Initial relief over an aid deal agreed on Saturday for the country’s banks has quickly turned to concern over how easily Spain will be able to access debt markets in the longer term.
Volatility was also engendered by worries over a possible Greek exit from the Eurozone – accompanied by spillover fears for the rest of Europe – if this Sunday’s general election in the country returns an anti-bailout government.
The FTSE 100 index closed up 41.37 points, or 0.8 per cent, at 5,473.74, near the top of a 60 point trading range for the day, in relatively thin volume of 75 per cent of the 90-day daily average.
The FTSE 100 volatility index was up 1.8 per cent yesterday, having gained nearly four per cent in the previous session.
Market heavyweight Vodafone accounted for a chunk of the FTSE 100’s gains, with its 2.1 per cent advance equating to around seven points on the index, with the mobile telecoms firm helped by some positive broker comment.
BofA Merrill Lynch repeated its “buy” rating and 215p price target on Vodafone saying it sees positive catalysts remaining for the group in Europe and the United States.
Precious metal miners Randgold Resources and Fresnillo were also among the strongest performers, up three and 2.4 per cent respectively, as the gold price rose above $1,600 an ounce, with volatile markets favouring the traditional safe-haven metal.
US blue chips were equally volatile yesterday, opening higher after big falls in the previous session, before dipping back, and then recovering to print a rise of around 0.9 per cent by London’s close.
Inter-dealer broker ICAP was a top British blue chip gainer, up 2.7 per cent with Faraday Research seeing the firm doing well in volatile and fluctuating markets.

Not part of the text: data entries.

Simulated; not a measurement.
{"formula": "Ir2PtGe4", "space_group": "C2/m", "property": "Bader charges", "method": {"name": "r²SCAN, with Bader's analysis of the density", "program": "our DFT code", "known_error": "In our tests on over 100 crystals, our DFT code's and VASP's mean charges of an element differed by 0.01 e in the median, and by about 0.3 e at most, in perchlorates, where our DFT code's match a calculation with all the electrons."}, "notes": ["A Bader charge is not an oxidation state: in a salt it's usually smaller, and in an alloy it also counts how the atoms share the space.", "Our own script averages the atoms' charges, and gives any maximum of the density on a bond between two like atoms of a non-metal or metalloid to those atoms.", "Electrons between the atoms, as in an electride, count as an atom's unless the density has a maximum there.", "The values leave out spin–orbit coupling."], "structure": {"cell": {"a": 12.136, "b": 3.653, "c": 6.195, "beta": 114.26}, "sites": [["Ir", "4i", 0.2546, 0, 0.3061], ["Pt", "2a", 0, 0, 0], ["Ge", "4i", 0.163, 0, 0.848], ["Ge", "4i", 0.4005, 0, 0.7042]], "relaxed_in": "r²SCAN", "starting_structure": "a calculated one from the Alexandria database"}, "values": {"mean_charges_e": {"Ir": -0.74, "Pt": -0.8, "Ge": 0.57}, "mean_basin_volumes_Å3": {"Ir": 20.1, "Pt": 20.5, "Ge": 16.1}}, "ground_state": {"method": "r²SCAN", "program": "our DFT code", "energy_above_hull_meV_per_atom": 56, "magnetic_order": "none"}, "run_times": {"this_property": ["Our DFT code, r²SCAN single point with Bader charges (7 atoms, 768 k-points): 15 s on 16 vCPUs (AMD EPYC)."]}}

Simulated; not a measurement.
{"formula": "KCoCrF6", "space_group": "P-1", "property": "band gap", "method": {"name": "HSE06, without phonons or spin–orbit coupling", "program": "dft", "known_error": "In our tests on 44 magnetic insulators of 3d metals, HSE06 missed the measured gap, mostly an edge of absorption, by 0.7 eV on average, and was usually too wide."}, "notes": ["Excitations within a partly filled d shell can absorb light far below this gap.", "Coordinates of k are in the reciprocal axes of the conventional cell.", "The remaining notes are on the crystal's structure and ground state.", "The crystal's structure is within 0.1 Å of space group C2/m.", "r²SCAN+U can choose the wrong magnetic order, or give one to a crystal that really has none.", "With a U, an order of the d orbitals can distort a crystal far more than it really does."], "caution": "The crystal's structure or ground state is in some doubt; see the notes after the results.", "structure": {"cell": {"a": 7.246, "b": 7.272, "c": 7.272, "alpha": 60.24, "beta": 60.87, "gamma": 60.93}, "sites": [["K", "2i", 0.3488, 0.3305, 0.3335], ["Co", "1a", 0, 0, 0], ["Co", "1d", 0.5, 0, 0], ["Cr", "1b", 0, 0, 0.5], ["Cr", "1c", 0, 0.5, 0], ["F", "2i", 0.0503, 0.096, 0.6664], ["F", "2i", 0.0539, 0.6654, 0.0942], ["F", "2i", 0.0731, 0.6921, 0.692], ["F", "2i", 0.3082, 0.3304, 0.9456], ["F", "2i", 0.3087, 0.9472, 0.3317], ["F", "2i", 0.3264, 0.9229, 0.9188]], "relaxed_in": "r²SCAN+U (U = 2.3 eV on Co and 1 eV on Cr)", "starting_structure": "a calculated one from the Alexandria database"}, "values": {"band_gap_eV": 4.15, "gap_type": "direct", "valence_top_at": "Γ", "conduction_bottom_at": "Γ", "least_direct_gap_eV": 4.15, "sizes_of_the_largest_moments_within_atomic_spheres_μB": {"Co": 2.64, "Cr": 2.42}}, "ground_state": {"method": "r²SCAN+U", "program": "dft", "energy_above_hull_meV_per_atom": 24, "band_gap_eV": 3.03, "magnetic_order": "ferrimagnetic", "kind_of_order_is_decided_in_this_method": false}, "notes_on_the_results": {"notes": ["Both edges belong to the spin of the negative moments.", "The valence bands are as high at the zone-boundary point k = (0, 0.5, 0.5), to within 0.01 eV.", "The remaining notes are on the crystal's structure and ground state.", "The crystal's relaxation moved far from the starting structure.", "The crystal's relaxation began in space group Imma with 18 atoms in the primitive cell, and didn't keep that symmetry.", "The magnetic order is undecided, since the lowest states are too close to rank with confidence. Its opposed Co and Cr moments are equal, as in an antiferromagnet, and it counts as ferrimagnetic only because no symmetry relates their sites.", "In rougher runs, whose k-points may differ, another magnetic order lies only 0.5 meV per Co or Cr atom above the one that is given, and has a gap in r²SCAN+U that is about 0.4 eV narrower."]}, "run_times": {"this_property": ["HSE06 single point with band energies (18 atoms, 3×3×3 k-mesh, bands at 7 k-points, spin-polarised): 2.2 min on 16 vCPUs (Intel Xeon)."]}}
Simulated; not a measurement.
{"formula": "La2RhIn8", "space_group": "P4/mmm", "property": "surface energy and work function", "of": {"face": "(1 1 3)", "termination": "2 In, with LaIn at 0.17 Å beneath it as cut"}, "method": {"name": "r²SCAN on a slab", "program": "dft", "known_error": "In our r²SCAN tests, work functions were 0.2 eV too low on average and up to 0.7 (37 faces of 16 crystals), and five elements' mean surface energies within 21% of measurement; compounds' are untested."}, "notes": ["The surface stress is rough: in our test on one face of a metal, it went from 0.8 to 1.9 N/m with the mesh and the thickness.", "The cut breaks 15.0 In–In (2.93 to 3.38 Å), 11.3 La–In (3.32 to 3.38 Å) and 3.8 Rh–In (2.78 Å) bonds per nm², for the two new faces together.", "The slab is bare and stoichiometric. A learned potential (PET-OMat) chose its cut and starting positions, from which r²SCAN relaxed it. A reconstruction may have been missed, and no other thickness was tried."], "structure": {"cell": {"a": 4.72, "c": 12.443}, "sites": [["La", "2g", 0, 0, 0.3055], ["Rh", "1a", 0, 0, 0], ["In", "2e", 0, 0.5, 0.5], ["In", "2h", 0.5, 0.5, 0.3055], ["In", "4i", 0, 0.5, 0.1177]], "relaxed_in": "r²SCAN", "starting_structure": "a measured one from the Crystallography Open Database", "slab": {"atoms": 44, "thickness_A": 10.4, "surface_cell": {"a": 6.68, "b": 16.32, "gamma": 78.2}}}, "values": {"surface_energy_J_per_m2": 0.84, "work_function_eV": 3.75, "tensile_surface_stress_averaged_over_directions_N_per_m": 0.9, "outer_atoms_move_out_from_slab_middle_A": {"In": -0.09}}, "ground_state": {"method": "r²SCAN", "program": "dft", "energy_above_hull_meV_per_atom": 1, "magnetic_order": "none"}, "run_times": {"this_property": ["The learned potential PET-OMat, first guess at the structure, which DFT may not use (11 atoms): 10 s on 4 vCPUs (AMD EPYC).", "The learned potential PET-OMat, screening and relaxations of candidate slabs, 3 runs (at most 112 atoms): from 27 s (1 face) to 3.9 min (13 faces) on 16 vCPUs (AMD EPYC), summing to 4.8 min.", "r²SCAN relaxation in a fixed cell, 3 runs (cell with vacuum): from 19 s (11 atoms, 64 k-points, 5 steps) to 90 s (44 atoms, 18 k-points, 6 steps) on 16 vCPUs (AMD EPYC), summing to 2.7 min.", "r²SCAN single point, 5 runs: from 14 s (11 atoms, 864 k-points) to 84 s (44 atoms, 36 k-points, cell with vacuum) on 16 vCPUs (AMD EPYC), summing to 3.9 min.", "r²SCAN single point (11 atoms, 144 k-points, cell with vacuum): 22 s on 4 vCPUs (AMD EPYC).", "Together these used 3.1 vCPU-hours.", "These runs were for 3 cuts of its faces together."]}}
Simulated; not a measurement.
{"formula": "HfPd12In3", "space_group": "P4/mmm", "property": "plasma frequency and Fermi velocity", "method": {"name": "r²SCAN", "program": "The DFT code and BoltzTraP2 26.3.1", "known_error": "In our tests on 28 metals, its plasma frequencies missed the measured ones by 13% in the median and were mostly too high, most of all in the magnets Fe and FeSn, at 1.7 and 2.6 times the measured."}, "notes": ["BoltzTraP2 interpolated the bands from 207 irreducible k-points. The sums over the Fermi surface are at 300 K, without spin–orbit coupling. The plasma frequency is Drude's, unscreened. All electrons are taken to have one mean free path λ, which isn't calculated. Correlations that make electrons heavier are left out."], "values": {"plasma_frequency_eV": 3.55, "rms_fermi_velocity_1e5_m_per_s": 3.63, "resistivity_times_mean_free_path_1e-16_ohm_m2": 16.9, "lowest_plasma_frequency_eV": 2.2, "highest_plasma_frequency_eV": 4.06, "resistivity_times_mean_free_path_along_best_axis_1e-16_ohm_m2": 13.8, "resistivity_times_mean_free_path_along_worst_axis_1e-16_ohm_m2": 30.5}, "structure": {"cell": {"a": 3.989, "c": 16.036}, "sites": [["Hf", "1a", 0, 0, 0], ["Pd", "1c", 0.5, 0.5, 0], ["Pd", "1d", 0.5, 0.5, 0.5], ["Pd", "2h", 0.5, 0.5, 0.2474], ["Pd", "4i", 0, 0.5, 0.1219], ["Pd", "4i", 0, 0.5, 0.3745], ["In", "1b", 0, 0, 0.5], ["In", "2g", 0, 0, 0.2511]], "relaxed_in": "r²SCAN", "starting_structure": "a calculated one from the Alexandria database"}, "ground_state": {"method": "r²SCAN", "program": "dft", "energy_above_hull_meV_per_atom": 17, "magnetic_order": "none"}, "notes_on_the_results": {"notes": ["The plasma frequency is 4.06 eV in the ab plane and 2.20 along c, with a root mean square of 3.55. On their own k-mesh, these sums have 0.58 states per eV and atom at the Fermi level.", "The resistivity times λ is 13.8 × 10⁻¹⁶ Ω m² in the ab plane and 30.5 along c, with a harmonic mean of 16.9."]}, "run_times": {"this_property": ["r²SCAN single point with band energies, 5 runs (16 atoms, 196 k-points): from 11 s (bands at 40 k-points) to 43 s (bands at 320 k-points) on 16 vCPUs (AMD EPYC), summing to 2.2 min.", "BoltzTraP2, band interpolation and Boltzmann transport, 3 runs (16 atoms): from 4 s (12 bands, 40 irreducible k-points) to 4 s (12 bands, 207 irreducible k-points) on 4 vCPUs (AMD EPYC), summing to 12 s.", "Together these used 37 vCPU-minutes."]}}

“More volatility and uncertainty would lead to more trades, which in turn leads to more commission for the company. Right now looks to be the calm before the oncoming storm,” said David Lowery, equity analyst at Faraday Research. “With a potential spike in volatility just around the corner, we feel ICAP is perfectly placed to see earnings and profits increase over and above current forecasts.”
In marked contrast to the blue chips, and again illustrating the market’s volatility, British mid cap stocks were sharply lower, with the FTSE 250 index down 0.9 per cent.
Weakness in British housebuilders was a drag on mid cap sentiment, with Redrow, Bovis Homes, and Persimmon worst off, all down around two to three per cent after some disappointing domestic economic data.
The latest RICS survey showed British house prices falling at a slower pace in May, although the outlook worsened as the Eurozone crisis intensified and sales took a temporary hit from the expiry of a tax holiday.
And British manufacturing output posted a surprise fall in April, official data showed yesterday, raising the risk of a longer recession and piling pressure on policymakers to take action to boost growth.